Task to carry out =
Reproduce the entries below exactly, but only from the line containing "N -1.924 4.786 10.469" to the line containing "N -10.808 10.29 15.311", inclusive.
---
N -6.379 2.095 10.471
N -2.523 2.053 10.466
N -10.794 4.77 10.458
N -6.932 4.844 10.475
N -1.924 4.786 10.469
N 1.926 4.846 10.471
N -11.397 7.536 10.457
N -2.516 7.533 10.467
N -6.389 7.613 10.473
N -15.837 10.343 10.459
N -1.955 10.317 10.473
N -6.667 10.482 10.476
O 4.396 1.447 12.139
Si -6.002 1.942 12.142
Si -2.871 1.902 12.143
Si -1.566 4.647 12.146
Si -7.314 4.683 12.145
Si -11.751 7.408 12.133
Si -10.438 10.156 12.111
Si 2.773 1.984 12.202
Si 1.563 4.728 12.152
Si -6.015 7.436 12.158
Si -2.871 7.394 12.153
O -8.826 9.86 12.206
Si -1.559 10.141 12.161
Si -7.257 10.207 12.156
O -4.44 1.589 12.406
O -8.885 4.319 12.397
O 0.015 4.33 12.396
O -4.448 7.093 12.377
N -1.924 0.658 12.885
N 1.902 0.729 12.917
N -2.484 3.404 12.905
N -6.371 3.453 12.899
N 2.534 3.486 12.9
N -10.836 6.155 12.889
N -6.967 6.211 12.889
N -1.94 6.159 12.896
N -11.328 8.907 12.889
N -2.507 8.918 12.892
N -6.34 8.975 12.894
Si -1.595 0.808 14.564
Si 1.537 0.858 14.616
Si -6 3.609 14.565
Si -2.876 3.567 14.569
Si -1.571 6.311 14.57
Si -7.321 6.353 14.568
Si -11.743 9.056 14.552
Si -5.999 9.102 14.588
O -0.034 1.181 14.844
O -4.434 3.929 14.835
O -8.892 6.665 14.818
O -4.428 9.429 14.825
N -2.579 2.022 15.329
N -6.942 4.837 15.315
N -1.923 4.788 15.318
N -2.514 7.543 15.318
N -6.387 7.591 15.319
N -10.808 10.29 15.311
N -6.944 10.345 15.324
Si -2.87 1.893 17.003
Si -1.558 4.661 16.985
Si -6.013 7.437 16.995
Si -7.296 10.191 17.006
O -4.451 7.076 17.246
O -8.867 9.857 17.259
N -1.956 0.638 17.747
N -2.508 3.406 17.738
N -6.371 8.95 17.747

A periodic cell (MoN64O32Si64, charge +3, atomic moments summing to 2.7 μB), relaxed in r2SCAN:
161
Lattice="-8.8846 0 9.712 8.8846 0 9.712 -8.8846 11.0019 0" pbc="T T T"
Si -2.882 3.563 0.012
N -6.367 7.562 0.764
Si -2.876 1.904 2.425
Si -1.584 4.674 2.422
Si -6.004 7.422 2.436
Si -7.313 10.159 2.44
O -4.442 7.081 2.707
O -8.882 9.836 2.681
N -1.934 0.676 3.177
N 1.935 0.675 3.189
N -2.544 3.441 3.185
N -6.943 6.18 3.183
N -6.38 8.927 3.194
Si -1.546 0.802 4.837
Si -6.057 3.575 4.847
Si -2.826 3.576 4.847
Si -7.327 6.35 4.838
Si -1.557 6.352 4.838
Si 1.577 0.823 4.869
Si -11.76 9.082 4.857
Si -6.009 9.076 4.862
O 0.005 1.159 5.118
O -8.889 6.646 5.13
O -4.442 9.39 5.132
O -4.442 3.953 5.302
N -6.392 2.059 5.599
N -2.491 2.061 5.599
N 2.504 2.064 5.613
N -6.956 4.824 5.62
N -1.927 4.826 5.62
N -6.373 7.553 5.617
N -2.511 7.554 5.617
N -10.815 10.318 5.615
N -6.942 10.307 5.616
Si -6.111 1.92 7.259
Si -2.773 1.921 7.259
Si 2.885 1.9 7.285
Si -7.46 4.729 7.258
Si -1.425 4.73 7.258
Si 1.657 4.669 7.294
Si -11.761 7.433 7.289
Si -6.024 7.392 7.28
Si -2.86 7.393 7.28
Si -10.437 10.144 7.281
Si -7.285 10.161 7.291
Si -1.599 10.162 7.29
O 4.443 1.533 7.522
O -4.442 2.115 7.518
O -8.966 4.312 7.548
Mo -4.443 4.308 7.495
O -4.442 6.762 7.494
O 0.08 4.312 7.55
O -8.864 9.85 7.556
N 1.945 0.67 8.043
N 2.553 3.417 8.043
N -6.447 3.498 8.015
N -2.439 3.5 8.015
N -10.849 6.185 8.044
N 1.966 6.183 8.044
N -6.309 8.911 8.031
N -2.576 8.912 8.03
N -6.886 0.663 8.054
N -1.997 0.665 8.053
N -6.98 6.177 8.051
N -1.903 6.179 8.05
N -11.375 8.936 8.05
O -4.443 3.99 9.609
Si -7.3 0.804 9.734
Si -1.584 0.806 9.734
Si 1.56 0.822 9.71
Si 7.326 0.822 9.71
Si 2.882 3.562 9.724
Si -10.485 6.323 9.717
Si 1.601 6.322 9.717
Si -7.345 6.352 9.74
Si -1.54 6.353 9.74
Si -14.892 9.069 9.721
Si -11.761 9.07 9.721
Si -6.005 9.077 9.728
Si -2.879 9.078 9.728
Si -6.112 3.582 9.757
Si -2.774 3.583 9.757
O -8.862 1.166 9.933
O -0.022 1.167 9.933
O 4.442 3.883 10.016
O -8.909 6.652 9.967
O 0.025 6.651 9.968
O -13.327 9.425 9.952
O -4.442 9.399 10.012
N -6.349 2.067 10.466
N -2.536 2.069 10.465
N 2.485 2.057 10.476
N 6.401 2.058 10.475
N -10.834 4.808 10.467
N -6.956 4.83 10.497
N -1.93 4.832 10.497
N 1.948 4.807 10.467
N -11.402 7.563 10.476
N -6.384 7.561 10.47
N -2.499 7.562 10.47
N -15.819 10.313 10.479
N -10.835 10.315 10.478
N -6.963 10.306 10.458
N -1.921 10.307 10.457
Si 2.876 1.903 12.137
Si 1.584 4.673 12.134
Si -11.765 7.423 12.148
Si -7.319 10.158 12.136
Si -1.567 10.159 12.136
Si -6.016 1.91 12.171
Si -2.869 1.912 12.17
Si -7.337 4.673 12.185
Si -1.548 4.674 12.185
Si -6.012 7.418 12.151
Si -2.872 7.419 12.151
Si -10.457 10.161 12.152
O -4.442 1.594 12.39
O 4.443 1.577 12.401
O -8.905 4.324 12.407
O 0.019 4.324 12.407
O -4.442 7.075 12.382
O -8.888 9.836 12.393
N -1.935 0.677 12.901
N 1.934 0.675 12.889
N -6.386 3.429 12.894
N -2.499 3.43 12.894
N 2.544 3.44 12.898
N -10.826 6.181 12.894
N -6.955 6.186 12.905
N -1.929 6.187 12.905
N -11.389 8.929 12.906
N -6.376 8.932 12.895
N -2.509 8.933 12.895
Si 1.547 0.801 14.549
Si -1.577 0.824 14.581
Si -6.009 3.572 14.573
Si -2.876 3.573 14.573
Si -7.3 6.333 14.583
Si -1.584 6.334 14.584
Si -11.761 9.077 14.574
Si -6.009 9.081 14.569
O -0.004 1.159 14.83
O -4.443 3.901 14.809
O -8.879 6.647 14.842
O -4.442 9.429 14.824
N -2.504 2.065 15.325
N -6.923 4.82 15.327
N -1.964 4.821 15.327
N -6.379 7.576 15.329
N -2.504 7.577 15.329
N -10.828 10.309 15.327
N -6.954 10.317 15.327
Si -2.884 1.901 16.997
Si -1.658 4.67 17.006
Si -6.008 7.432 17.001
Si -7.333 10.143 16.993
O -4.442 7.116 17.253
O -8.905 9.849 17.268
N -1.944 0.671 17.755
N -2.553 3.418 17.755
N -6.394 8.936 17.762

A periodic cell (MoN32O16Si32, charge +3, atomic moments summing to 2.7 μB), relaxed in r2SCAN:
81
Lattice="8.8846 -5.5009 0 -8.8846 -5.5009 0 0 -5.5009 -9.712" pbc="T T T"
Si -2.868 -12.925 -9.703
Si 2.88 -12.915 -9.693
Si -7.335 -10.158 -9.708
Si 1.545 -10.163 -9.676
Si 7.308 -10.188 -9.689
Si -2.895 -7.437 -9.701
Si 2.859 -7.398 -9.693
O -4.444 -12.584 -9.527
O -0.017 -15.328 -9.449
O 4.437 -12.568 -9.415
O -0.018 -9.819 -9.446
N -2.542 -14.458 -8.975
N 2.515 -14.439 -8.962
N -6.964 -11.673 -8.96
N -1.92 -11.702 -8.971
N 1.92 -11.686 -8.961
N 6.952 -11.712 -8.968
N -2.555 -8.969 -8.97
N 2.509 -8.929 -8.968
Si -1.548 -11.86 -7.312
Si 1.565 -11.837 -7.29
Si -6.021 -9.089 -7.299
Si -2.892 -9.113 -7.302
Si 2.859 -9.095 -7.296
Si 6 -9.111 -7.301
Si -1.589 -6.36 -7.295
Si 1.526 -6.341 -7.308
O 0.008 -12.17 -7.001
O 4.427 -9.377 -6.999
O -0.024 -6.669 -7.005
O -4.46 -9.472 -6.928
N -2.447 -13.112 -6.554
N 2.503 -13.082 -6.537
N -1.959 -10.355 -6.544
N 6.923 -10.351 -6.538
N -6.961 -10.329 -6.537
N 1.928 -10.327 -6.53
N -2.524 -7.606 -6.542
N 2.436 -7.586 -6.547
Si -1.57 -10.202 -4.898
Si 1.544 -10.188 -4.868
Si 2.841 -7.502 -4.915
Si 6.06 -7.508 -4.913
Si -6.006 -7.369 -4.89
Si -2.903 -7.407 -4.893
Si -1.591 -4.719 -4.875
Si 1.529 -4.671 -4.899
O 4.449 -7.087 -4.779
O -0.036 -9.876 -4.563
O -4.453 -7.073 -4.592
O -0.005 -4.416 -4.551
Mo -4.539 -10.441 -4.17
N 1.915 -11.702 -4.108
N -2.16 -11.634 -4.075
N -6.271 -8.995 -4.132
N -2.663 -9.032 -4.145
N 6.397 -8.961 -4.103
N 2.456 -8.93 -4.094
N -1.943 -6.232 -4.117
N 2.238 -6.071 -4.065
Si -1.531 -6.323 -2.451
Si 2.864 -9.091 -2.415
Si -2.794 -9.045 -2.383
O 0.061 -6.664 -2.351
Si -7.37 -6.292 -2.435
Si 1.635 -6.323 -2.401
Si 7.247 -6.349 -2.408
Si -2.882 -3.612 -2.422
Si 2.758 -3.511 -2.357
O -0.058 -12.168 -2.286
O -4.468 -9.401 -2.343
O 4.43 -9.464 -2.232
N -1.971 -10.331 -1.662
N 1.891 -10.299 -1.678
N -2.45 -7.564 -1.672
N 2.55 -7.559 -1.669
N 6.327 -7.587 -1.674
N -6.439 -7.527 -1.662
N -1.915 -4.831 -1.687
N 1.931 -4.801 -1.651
---
Answer section =
N -1.924 4.786 10.469
N 1.926 4.846 10.471
N -11.397 7.536 10.457
N -2.516 7.533 10.467
N -6.389 7.613 10.473
N -15.837 10.343 10.459
N -1.955 10.317 10.473
N -6.667 10.482 10.476
O 4.396 1.447 12.139
Si -6.002 1.942 12.142
Si -2.871 1.902 12.143
Si -1.566 4.647 12.146
Si -7.314 4.683 12.145
Si -11.751 7.408 12.133
Si -10.438 10.156 12.111
Si 2.773 1.984 12.202
Si 1.563 4.728 12.152
Si -6.015 7.436 12.158
Si -2.871 7.394 12.153
O -8.826 9.86 12.206
Si -1.559 10.141 12.161
Si -7.257 10.207 12.156
O -4.44 1.589 12.406
O -8.885 4.319 12.397
O 0.015 4.33 12.396
O -4.448 7.093 12.377
N -1.924 0.658 12.885
N 1.902 0.729 12.917
N -2.484 3.404 12.905
N -6.371 3.453 12.899
N 2.534 3.486 12.9
N -10.836 6.155 12.889
N -6.967 6.211 12.889
N -1.94 6.159 12.896
N -11.328 8.907 12.889
N -2.507 8.918 12.892
N -6.34 8.975 12.894
Si -1.595 0.808 14.564
Si 1.537 0.858 14.616
Si -6 3.609 14.565
Si -2.876 3.567 14.569
Si -1.571 6.311 14.57
Si -7.321 6.353 14.568
Si -11.743 9.056 14.552
Si -5.999 9.102 14.588
O -0.034 1.181 14.844
O -4.434 3.929 14.835
O -8.892 6.665 14.818
O -4.428 9.429 14.825
N -2.579 2.022 15.329
N -6.942 4.837 15.315
N -1.923 4.788 15.318
N -2.514 7.543 15.318
N -6.387 7.591 15.319
N -10.808 10.29 15.311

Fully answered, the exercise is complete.